Kenneth McAlpine made his capital at Dunkeld 1,150 years ago. By then the city already had a history going back three hundred years. When St Augustine landed in Kent to bring Christianity to southern England, St Columba and his missionaries had already converted the Picts and a monastery nestled on the bank of the Tay. The Viking raids down the west coast destroyed the religious settlement at Iona. Half the monks sought refuge in Ireland, the others came to Dunkeld bearing the remains of their founder.

Once more the saint's bones were laid to rest but, in the chaos of successive raids by the Norsemen, their location was forgotten. Twice the the early abbey was burned and it was damaged several times in later tumults but the current roofless state of much of the building owes itself to a couple of local lairds and their enthusiasm for the destruction and theft of Papist establishments during the Reformation.

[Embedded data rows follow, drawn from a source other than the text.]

Calculated properties

r²SCAN gives AgPtPd2O6 in Cmmm a theoretical bandgap energy of 0.00 eV. SCAN0 predicts that Cu3VS2Se2 in Cmm2 has a theoretical bandgap energy of 2.68 eV. HSE predicts that Rb2CuTaS4 in Fddd has a theoretical bandgap energy of 3.41 eV. LDA predicts that CoSeS in P3m1 has a theoretical bandgap energy of 0.00 eV. HSE predicts that NiPt5 in Pm (remark: doubtful) has a theoretical bandgap energy of 0.00 eV. HISS predicts that a (100)-oriented film of La2NBi (≈7 Å thick, La → In substitution at the outermost La sites) has a theoretical bandgap energy of 0.00 eV. HISS gives Hf3Se in Cmcm a theoretical bandgap energy of 0.00 eV. HSE gives the NbZr3N3(001) surface in Cmcm (film 9.2 angstroms in thickness) a theoretical bandgap energy of 0.00 eV. HSE12s gives the SnNi2Sb(11-20) surface in P-6m2 (film 7.8 angstroms in thickness) a theoretical bandgap energy of 0.00 eV. HSEsol predicts that AuCo4Ru4 in I4/mmm has a theoretical bandgap energy of 0.00 eV. HSE predicts that TaFr2Cl6 in Fm-3m has a theoretical bandgap energy of 0.00 eV. GGA-PBEsol predicts that the SnCuAg(110) surface in F-43m (film 8.6 angstroms in thickness) has a theoretical bandgap energy of 0.00 eV. HSE predicts that ordered Cd0.5Zn0.5O in Pna21 has a theoretical bandgap energy of 1.61 eV. HSE predicts that K2Sb2STeSe2 in P1 has a theoretical bandgap energy of 1.72 eV. OFR2 predicts that InAlRu2LaB in P4mm has a theoretical bandgap energy of 0.00 eV. HSE gives the orthorhombic TlO4Cl(001) surface (film 11.2 angstroms in thickness) a theoretical bandgap energy of 6.29 eV.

Calculated properties

## rock salt indium(III) nitride (No. 225), +1% uniaxial strain along [111]
TM results
calculated electronic band gap: 0.00 eV
measured: unstrained InN (P63mc): band gap 0.69 eV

By then, the 16th century, the variation on the clan system as practised in Atholl was at its peak. This was the country of the Stewarts, Clans Menzies and Donnachaidh. The last of these, the Robertsons, were the earliest recognisable clan between Dunkeld and Dalnacardoch. Their chief can trace his line from the Picts, the old Celtic kings and earls of Atholl, and the kindred of St Columba. In the pleasant phrase to show ancient associations with the district, they were said to be the first to 'make smoke' in these straths. The first seat of the chief was at Struan on a conveniently defensible mound above the river Garry, some twenty miles north of Dunkeld.

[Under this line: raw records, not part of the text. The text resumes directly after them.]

Calculated properties

Crystal; Space group; System; Method; Remark; Net magnetic moment [μB/atom]; measured
NiAlCl6; C2/m; +4.5% biaxial strain in the (100) plane, other dimensions held; optPBE-vdW; -; 0.12; -
monoclinic Fe₃Co₂Pt₄Ni₃; P2/m; -; hybrid DFT (HSE06); -; 1.55; -
L10 NiPt; -; +3% shear strain between [001] and [100]; r2SCAN+rVV10; -; 0.63; unstrained Ni0.5Pt0.5 (alloy, Fm-3m): saturation moment per atom 0.22 μB (average moment per atom)
orthorhombic MnIrBi₃; Cmmm; -; DFT (r2SCAN); -; 0.78; -
C30H15IN9; P1; at 2 GPa; DFT (LDA); -; 0.00; -
orthorhombic ZnPt₄Ni₂Pd₂; Imm2; on the lattice of MgPt4Ni2Pd2; DFT-PBEsol; -; 0.15; -
L10 CoNi; -; started as Cmmm; WC; -; 1.16; CoNi (Fm-3m): saturation moment per atom 1.2 μB (extrapolated to 0 K and infinite field, magnetic induction)
Ni3Co2; C2/c; -; HSEsol; -; 1.25; -
orthorhombic Cu₂CoI₄; Fmm2; -; DFT-PBEsol; -; 0.00; -
rhombohedral Ca₂MnBr₆; R3̄; -; HLE17; -; 0.56; -
Mn2Rh3Sb; P-3m1; -; DFT (r2SCAN); -; 1.67; -
Ca2MnO3Br; P4/nmm; -; HISS; not the ground state; 0.57; -
monoclinic Co₈Rh₃; C2/m; -; BEEF-vdW; -; 1.45; -
cubic Mn₃Se₄; Fd3̄m; on the lattice of Ni3Se4; hybrid DFT (HSE06); -; 1.28; -
Os4FeGa5; P4/mmm; +1.6% biaxial strain in the (110) plane, other dimensions held; DFT-PBEsol; -; 0.15; -
RuFeIr4; Pmmm; -; optB88-vdW; -; 0.33; -
trigonal Mo₂IrO₆; P3̄m1; -; DFT (LDA); not the ground state; 0.39; -
rhombohedral Co₃Ge₂S₂; R3̄m; -; DFT-PBEsol; -; 0.06; -
Mn2CoPd9; P4/mmm; -; BEEF-vdW; -; 1.06; -
cubic TiIrCoCu; F4̄3m; -; vdW-DF-cx; -; 0.13; -
BaFeRhO6; P312; at 3 GPa; hybrid DFT (HSE06); doubtful; 0.11; -
rhombohedral Ba₄TiRu₃O₁₂; R3̄m; -; MS1; -; 0.20; -
monoclinic Fe₄B₃; C2/c; -; DFT-PBEsol; -; 0.89; -
rhombohedral Hf₂MnCo₃; R3̄m; -; hybrid DFT (HSE06); -; 0.98; -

Calculated properties

## Ba<sub>4</sub>N<sub>2</sub>Se [Cmcm, no. 63]
GGA-PBEsol results
lowest Γ-point phonon frequency excluding acoustic modes (imaginary reported as negative): -115.3 1/cm

## PtPd5 [P-6m2]
EAM (force field) results
lowest Γ-point phonon frequency excluding acoustic modes (imaginary reported as negative): 35.91 1/cm

## Mg<sub>2</sub>Pb<sub>3</sub>S<sub>5</sub> [R-3m, no. 166], under uniaxial strain of +1% in the [1-100] direction
GGA-PBEsol results
lowest Γ-point phonon frequency excluding acoustic modes (imaginary reported as negative): 38.89 1/cm

## Sr<sub>2</sub>MnSeO<sub>6</sub> [I4/m, no. 87]
GGA-PBEsol results
remark: not the ground state
lowest Γ-point phonon frequency excluding acoustic modes (imaginary reported as negative): -293.8 1/cm

## Sr4NiPtCu2P4 [Imm2]
GGA-PBEsol results
lowest Γ-point phonon frequency excluding acoustic modes (imaginary reported as negative): 78.78 1/cm

## trigonal silver thorium bromide (Ag2ThBr6) [P-31m, no. 162]
rVV10 results
lowest Γ-point phonon frequency excluding acoustic modes (imaginary reported as negative): 20.92 1/cm

## HfZrV<sub>2</sub>Ge<sub>2</sub> [I4mm, no. 107], cell parameters taken from HfZrNb<sub>2</sub>Ge<sub>2</sub>
r²SCAN results
lowest Γ-point phonon frequency excluding acoustic modes (imaginary reported as negative): 100.4 1/cm

## Ca<sub>3</sub>Nb<sub>2</sub>O<sub>8</sub> [C2/m, no. 12]
GGA-PBEsol results
lowest Γ-point phonon frequency excluding acoustic modes (imaginary reported as negative): 38.54 1/cm
mean clamped-ion dielectric constant: 3.743
n<sub>avg</sub> (long-wavelength limit, mean over directions): 1.935

## CdHgO<sub>2</sub> [I-42d, no. 122]
r²SCAN results
lowest Γ-point phonon frequency excluding acoustic modes (imaginary reported as negative): 34.12 1/cm

## lead zirconate titanate 50/50 [Cm, no. 8], (010)-plane biaxial strain: -3%
r²SCAN results
lowest Γ-point phonon frequency excluding acoustic modes (imaginary reported as negative): 24.87 1/cm

## Zn<sub>3</sub>Se<sub>2</sub>Te [P3m1, no. 156]
GGA-PBEsol results
lowest Γ-point phonon frequency excluding acoustic modes (imaginary reported as negative): 41.27 1/cm

## Mn<sub>2</sub>CoPt<sub>9</sub> [P-3m1, no. 164]
GGA-PBEsol results
remark: not the ground state
lowest Γ-point phonon frequency excluding acoustic modes (imaginary reported as negative): 74.49 1/cm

Their power began to wane when the line of the old earls died out and the title was won by Robert, High Steward of Scotland. He married a daughter of Robert Bruce and came to the throne as Robert II. The Stewarts, like the Menzieses, came from France, arriving into Scotland in 1136 in the train of King David and his queen, Margaret. Strathtay, Strathtummel and Strathgarry were for centuries dominated by Stewart lairds.

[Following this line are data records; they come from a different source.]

First-principles data

1T-niobium diselenide
functional: DFT-LDA
average volume per atom: 20.1 Å3/atom
observed: NbSe2 (P-6m2): volume 22.24 Å³/atom (diffraction)

defect pyrochlore lead metastannate, external pressure of 6 GPa
functional: HISS
average volume per atom: 14.1 Å3/atom
observed: PbSnO3 (Fd-3m) at ambient pressure: volume 15.39 Å³/atom (diffraction)

bismuth antimonate (BiSbO4) (#65)
functional: DFT-LDA
average volume per atom: 14.4 Å3/atom
observed: BiSbO4 (C2/c): volume 12.86 Å³/atom (293 K, diffraction)

TlSnGaF6 (#143)
functional: r²SCAN+rVV10
average volume per atom: 15.2 Å3/atom

Ga2Al2NAs3 (P-4m2)
functional: DFT (PBEsol)
average volume per atom: 19.5 Å3/atom

AuZnGa2 (#63)
functional: PET-MAD-S 1.6 (machine-learned potential)
average volume per atom: 17.5 Å3/atom

L12 Pt3Ag (#221)
functional: DFT (PBEsol)
average volume per atom: 15.3 Å3/atom
observed: volume 14.83 Å³/atom (diffraction)

thallium(I) telluride (Tl2Te) (#164), biaxially strained by +4.5% in the (0001) plane
functional: HSE06 hybrid DFT
average volume per atom: 38.3 Å3/atom
observed: unstrained Tl2Te (C2/c): volume 32.68 Å³/atom (293 K, diffraction)

VW5Sn2 (#115)
functional: MACE-MPA-0 (machine-learned potential)
average volume per atom: 16.5 Å3/atom

Mg2La2Sb2As (#139)
functional: HSE06 hybrid DFT
average volume per atom: 28.8 Å3/atom

GeSc2Te4 (#119)
functional: GAM
average volume per atom: 31.5 Å3/atom

HoSeH (#187)
functional: BEEF-vdW
remark: not the ground state
average volume per atom: 17.2 Å3/atom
According to r2SCAN+SOC, In2AlN2As [P3m1] has a density of states within about 0.4 eV of the Fermi energy of 0.074 states/eV per atom.
At the EAM (force field) level, CoNiCuAl [F-43m] shows a lowest Γ-point phonon frequency excluding acoustic modes (imaginary reported as negative) of 183.9 cm⁻¹.
At the WC level, Cd_Cu in 3R-LaCuO2 (25% Cd substitution) shows a net magnetic moment of the simulation cell (spin only) of 0.979 μB and a highest spin moment of any atom of 0.340 μB.
At the DFT-PBEsol level, Au_Pt (next to 3 Al and 5 Ru) in Al4 Ni1 Pt4 Ru3 [Cm] (1 out of 12) shows a substitution energy of 0.82 eV.
At the MS-B86bl level, a (001)-oriented Au4 Bi3 Sn2 surface [C2/m] (8.1 Å thick layer) (remark: doubtful) shows a density of states within about 0.2 eV of the Fermi energy of 0.416 states/eV per atom.
According to hybrid DFT (HSE06), Ca1 N2 Ta1 [R-3m] has a density of states within about 0.2 eV of the Fermi energy of 0.260 states/eV per atom and an average band velocity magnitude at EF of 7.134 10⁵ m/s.
According to PET-OMat-S (machine-learned potential), Ni3 Pt4 Ta2 [C2/m] (remark: without LO-TO splitting) has a highest phonon wavenumber at q = 0 (without LO–TO splitting) of 207 cm⁻¹.
According to DFT-PBEsol, a (10-10)-oriented Al3 Cu1 Ir2 Ru2 surface [R-3m] (6.1 Å thick layer) has a surface energy of 2.84 J m-2.
According to HSEsol, Hf6NbC4N3 [Cm] has a density of states within about 0.4 eV of the Fermi energy of 0.174 states/eV per atom.
According to DFT (r2SCAN), Ge2 La1 Mg1 Rh1 [I-4m2] has a density of states within about 0.4 eV of the Fermi energy of 0.488 states/eV per atom.
According to hybrid DFT (HSE06), C_N in Mo1 N1 Na5 O4 [Cmcm] (1 out of 4) (remark: doubtful: differences from other cells or methods may come from unequal k-meshes, smearings or other settings) has a highest spin moment of any atom of 0.378 μB.
According to DFT (r2SCAN), B1 Ni1 Rh2 Y1 [P2/m] has a density of states within about 0.4 eV of the Fermi energy of 0.134 states/eV per atom.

marcasite FeTe₂ (Pnnm) | WC (remark: doubtful: the gap is so narrow that the bands may be crossed or inverted) | computed band gap: 0.06 eV [measured: band gap 0.92 eV (marcasite, polycrystal, thermal gap, from data above 600 K)]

The Stewart line of earls died out in its turn, and the last heiress was won by the Murray earls of Tullibardine. As earls, marquises, and dukes of Atholl, they ruled Atholl until modern times but, although they held feudal superiority over this country, clan and kin loyalties built up over centuries sometimes led the people into conflict with their master. It provided a rich brew to be distilled into history.